While I was growing up in Colorado, there was this idea that Colorado, even in the heart of summer, was always covered in snow. Logic would tell you otherwise, but still when I talked to people from other parts of the United States, they would always ask if I got sick of the snow. I blame Monday Night Football for this perception. It was the only time that the United States collectively turned their attention to this state which at the time had people leaving it in droves because of the economic collapse of the oil market. But for some reason, every time the Broncos played on Monday night, there would be a blizzard. It didn’t matter if this happened in December or September, the game would be a slick and slippery fumble fest. Though these games were fun to watch, they forever cemented in the mind of the public that Coloradoans lived in an icy landscape. And I know for those of you who still believe this to be true that I shouldn’t tell you this because you will instantly want to move to the state and make a place that is becoming slowly overcrowded even more crowded, but this perception is false.

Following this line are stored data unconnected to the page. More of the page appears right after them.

Ca3LaFe8 (P-4m2)

The starting structure is that of Ca3LaSi8 (P-4m2), with Si replaced by Fe.

VASP relaxed the atoms and the lattice in PBE, with PBE PAW potentials (Ca_pv, Fe_pv, La), a 520 eV cutoff, Gaussian smearing of 0.1 eV and 7×7×2 k-points along the computed cell's own vectors. The spins are collinear and spin–orbit coupling is left out, so no moment has an orbital part. An atom's moment is the part within a sphere round it, so the atoms' moments needn't add up to the cell's. In a test, such moments on V to Ni lay typically 0.2 to 0.4 μB from measured ordered moments. In a test, a search of spin orders like the one below ended with antiparallel spins for three in four known antiferromagnets, and with parallel ones for seven in eight ferromagnets.

Computing times, on virtual CPUs of a shared Intel Xeon server
Method | k-points | Work | Runs | Total CPU time
PBE (VASP) | 7×7×2 | 1 cell of 12 atoms, relaxed | 9 | 5.5 h
A total includes any relaxation, mostly from another method's geometry, and further runs for band edges, spin states, other properties or references, whose cells and meshes can differ.

The PBE formation energy is against the pure elements, each relaxed by the same method, and has no fitted corrections. In a test on known compounds, such values lay typically 0.05 eV per atom from measured enthalpies, and over 0.18 in one case of ten.

The crystal is tetragonal (P-4m2). Its 12-atom cell in extended XYZ format, in Å:
12
Lattice="4.0901 0 0 0 4.0901 0 0 0 13.5049" pbc="T T T"
Ca 0 0 6.752
Ca 2.045 0 10.099
Ca 0 2.045 3.406
Fe 0 0 12.343
Fe 2.045 2.045 5.619
Fe 0 2.045 11.249
Fe 2.045 0 4.533
Fe 0 0 1.162
Fe 2.045 2.045 7.886
Fe 2.045 0 2.256
Fe 0 2.045 8.972
La 2.045 2.045 0

Spin moments in μB, in the same order of atoms:
PBE: −0.12 −0.12 −0.12 1.71 1.88 1.69 1.86 1.71 1.88 1.69 1.86 −0.17

Net spin moment of the 12-atom cell: PBE gives 13.52 μB
Formation energy: PBE gives 0.432 eV/atom
Volume: PBE gives 18.83 Å³ per atom

In PBE the state given has parallel spins, and no gap or one of under 0.1 eV. Its spins started with sizes of 3 μB on Fe. The crystal was first relaxed from a start with parallel spins, and two other patterns of signs were then tried at that geometry. The first state is the one given. The nearest other had antiparallel spins that cancel, and lay within 1 meV per atom of Fe of it, above or below. So small a difference leaves the true order open. The relaxation kept the symmetry of the atoms and their starting spins. Any distortions of under 0.02 Å were then averaged out.

As the formation energy is positive, the crystal is unstable against its elements in this method.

Fr2K3Cl5 (C2/m)

This crystal was derived from Fr2Na3Br5 (C2/m; itself a constructed crystal) by replacing Br by Cl, then replacing Na by K.

The DFT code relaxed the cell in HSE06, with the DFT code's soft PAW datasets, plane waves to 480 eV, Gaussian smearing of 0.02 eV, and energies, forces and stresses corrected to twice the k-points along each axis by r2SCAN's change. A copy was also relaxed with r2SCAN and the machine-learned potential PET-MAD-S 1.6.

Computing times, on virtual CPUs of a shared Intel Xeon server
Method | k-points | One run
HSE06 | 4×4×4 | 2.2 min on 4 CPUs
r2SCAN | 6×6×6 | 2.6 min on 2 CPUs
DD-r2SCANH | 4×4×4 | 3.2 min on 4 CPUs
PET-MAD-S 1.6 | n/a | under 1 s on 1 CPU
One run is the wall time to compute the 10-atom cell from scratch, at fixed geometry with those k-points, plus any analysis of its bands, orbitals and charges, which differs between methods. One run of DD-r2SCANH leaves out the run for its permittivity. Semilocal runs correct the energies, forces and stresses of HSE06 for a coarse k-mesh, and a single run's time leaves them out.

The HSE06 k-mesh is coarse, which can put its gap about 0.05 eV off.

Band gap (eV): HSE06 gives 5.71, r2SCAN gives 5.10
Formation energy (eV/atom): HSE06 gives −2.032, r2SCAN gives −2.187, PET-MAD-S 1.6 gives −2.184
Volume per atom (Å³): HSE06 gives 38.17, r2SCAN gives 37.35, PET-MAD-S 1.6 gives 37.68
Bulk modulus (GPa): PET-MAD-S 1.6 gives 15
Harmonic-mean electron mass (m_e): r2SCAN gives 0.422
Shear modulus (GPa): PET-MAD-S 1.6 gives 6

In HSE06 the gap is direct. The hybrid DD-r2SCANH in a DFT program disagrees on the band gap, giving 8.00 eV.

At 0 K, HSE06 finds no imaginary vibration at the zone centre.

The crystal is monoclinic (C2/m). Its primitive cell in POSCAR format:
Fr2K3Cl5
1.0
0 -4.7196 0
-8.343 2.3598 0.1189
-1.4868 2.3598 -9.6714
K Cl Fr
3 5 2
Direct
0 0 0
0.6152 0.8541 0.3763
0.3848 0.1459 0.6237
0.5 0.5 0.5
0.802 0.9151 0.689
0.198 0.0849 0.311
0.586 0.2598 0.9122
0.414 0.7402 0.0878
0.8275 0.4237 0.2313
0.1725 0.5763 0.7687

Yes, Colorado gets snow, and at time there are some huge dumps that bring the city to a halt. Yes, the temperature does drop sometimes to frigid levels that threaten frostbite for anybody who ventures outside unprepared. But the reality of the situation is that these moments are not as consistent as Monday Night Football would have the rest of the nation think came about. And yes, the mountain do get a considerable amount more snow than the plains or the front range gets, but keep in mind that Denver is on the front range which is on the fringe of the plains, and it does not get the amount of snow that the ski resorts and the mighty peaks of the Rocky Mountains get. Weather wise, Denver is actually a really great place to live.

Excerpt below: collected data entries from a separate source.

CsAgH3 (I4/mmm)

This crystal was derived from KAuH3 (I4/mmm; itself a constructed crystal) by replacing Au by Ag, then replacing K by Cs.

How was it computed?
Our DFT code relaxed the cell in PBEsol, with our DFT code's soft PAW datasets, plane waves to 420 eV, Gaussian smearing of 0.1 eV. A copy was also relaxed with the hybrid HSE06 (our DFT code) and the machine-learned potential PET-OMat-S.

Computing times, on virtual CPUs of a shared Intel Xeon server
Method | k-points | One run
PBEsol (our DFT code) | 7×7×7 | 64 s on 1 CPU
r2SCAN (VASP) | 7×7×7 | not given
HSE06 (our DFT code) | 7×7×7 | 58 s on 8 CPUs
PET-OMat-S | n/a | under 1 s on 1 CPU
One run is the wall time to compute the 10-atom cell from scratch, at fixed geometry with those k-points, plus any analysis of its bands, orbitals and charges, which differs between methods.

Where are the atoms?
The crystal is tetragonal (I4/mmm). Its primitive cell in extended XYZ format, in Å:
10
Lattice="-3.0423 3.0423 4.6339 3.0423 -3.0423 4.6339 3.0423 3.0423 -4.6339" pbc="T T T"
H 0 0 1.696
H 0 0 7.572
H 1.862 1.862 0
H 1.181 1.181 4.634
H 1.181 -1.181 4.634
H -1.181 1.181 4.634
Cs 0 3.042 2.317
Cs 3.042 0 2.317
Ag 0 0 0
Ag 0 0 4.634

What does the calculation predict?
Band gap (eV): PBEsol gives 1.48, HSE06 gives 2.97
Formation energy (eV/atom): PBEsol gives −0.031, HSE06 gives 0.018, PET-OMat-S gives −0.010
Volume per atom (Å³): PBEsol gives 17.16, HSE06 gives 19.66, PET-OMat-S gives 19.51
Bulk modulus (GPa): PBEsol gives 14, HSE06 gives 10, PET-OMat-S gives 10
Harmonic-mean electron mass (m_e): PBEsol gives 0.856, HSE06 gives 1.252
Harmonic-mean hole mass (m_e): PBEsol gives 0.45, HSE06 gives 0.67

In PBEsol the gap is indirect; the valence edge is mainly H s, Ag d and Ag s.

What is known of its stability?
At 0 K, PBEsol finds no imaginary vibration at the zone centre, though PET-OMat-S finds a vibration that is very soft or unstable.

Crystal record: GeGa2Te4 (R-3m)

This crystal was modelled from GeBi2Te4 (R-3m) by replacing Bi by Sb, then replacing Sb by Ga.

The geometry is from rVV10 (our DFT code, 420 eV cutoff) under symmetry constraints. Values from r2SCAN+rVV10 (our DFT code) and LDA (VASP) follow a separate relaxation.

Computing times, on virtual CPUs of a shared Intel Xeon (Granite Rapids) server
Method | k-points | One run
rVV10 (our DFT code) | 9×9×9 | 2.7 min on 1 CPU
LDA (VASP) | 9×9×9 | not given
r2SCAN+rVV10 (our DFT code) | 9×9×9 | 1.9 min on 1 CPU
HSE06 (our DFT code) | 5×5×5 | 2.2 min on 6 CPUs
One run is the wall time to compute the 7-atom cell from scratch, at fixed geometry with those k-points, plus any analysis of its bands, orbitals and charges, which differs between methods.

The density of states is a broadened average over interpolated bands, and can be 20% or more from the value at the Fermi level itself. The geometry comes from the rVV10 functional, which tends to make lattice constants too large, by up to about 3%.

The crystal is trigonal (R-3m). Its primitive cell in JSON:
{"lattice_angstrom": [[-2.0758, 3.5954, 0.0], [2.0758, 3.5954, 0.0], [-2.0758, -1.1985, -13.4027]], "species": ["Ge", "Te", "Te", "Te", "Te", "Ga", "Ga"], "fractional": [[0.0, 0.0, 0.0], [0.1287, 0.7425, 0.6138], [0.8713, 0.2575, 0.3862], [0.2901, 0.4199, 0.1298], [0.7099, 0.5801, 0.8702], [0.4274, 0.1452, 0.7178], [0.5726, 0.8548, 0.2822]]}

Property | Method and value
Formation energy (eV/atom) | rVV10 gives −0.136, r2SCAN+rVV10 gives −0.174
Volume per atom (Å³) | rVV10 gives 28.58, r2SCAN+rVV10 gives 27.05, LDA gives 25.52
Density of states at E_F (states/eV per atom) | rVV10 gives 0.43, r2SCAN+rVV10 gives 0.30, LDA gives 0.36
Highest phonon at Γ (cm⁻¹) | rVV10 gives 167

It has no band gap in rVV10, and the states at the Fermi level are mainly Te p.

At 0 K, rVV10 finds it unstable, with imaginary vibration at the zone centre (down to 55i cm⁻¹).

There is a saying in Denver, “If you don’t like the weather, wait five minutes and it will change.” Now this might seem like a little bit of an exaggeration, but not as big of one as you would think. There can be fluctuations of temperature on any given day that goes all the way down to nine degrees in the morning to sixty degrees by mid-afternoon. The snow that comes one day will quickly disappear because of this sudden rise in temperature. So even though, it does dump from time to time, it does not stick around long enough to make you hate the fact that there is always snow around. There are more days of sunshine than Los Angeles. In fact, Denver averages 300 days of sunshine in any given year. Yes, sometimes those days of sun are cold, but a lot of the time, they are warm and sunny. Yesterday is a great example of this. Even though, the temperature was frigid as we rung in the New Year, and there were a couple of inches of snow on the ground, I was able to walk around outside without a hat, and my jacket completely unzipped yesterday. If I really wanted to, I could have walked around with only a light jacket on. And it is supposed to be even warmer today. It is this constant change in weather that makes Colorado always an interesting place to live in.
So if you happen to watch a football game that is being played in Denver, and you see them playing a blizzard, know that this is not always the case, and it is just Colorado’s way of fooling people into believing that it is always cold and snowy.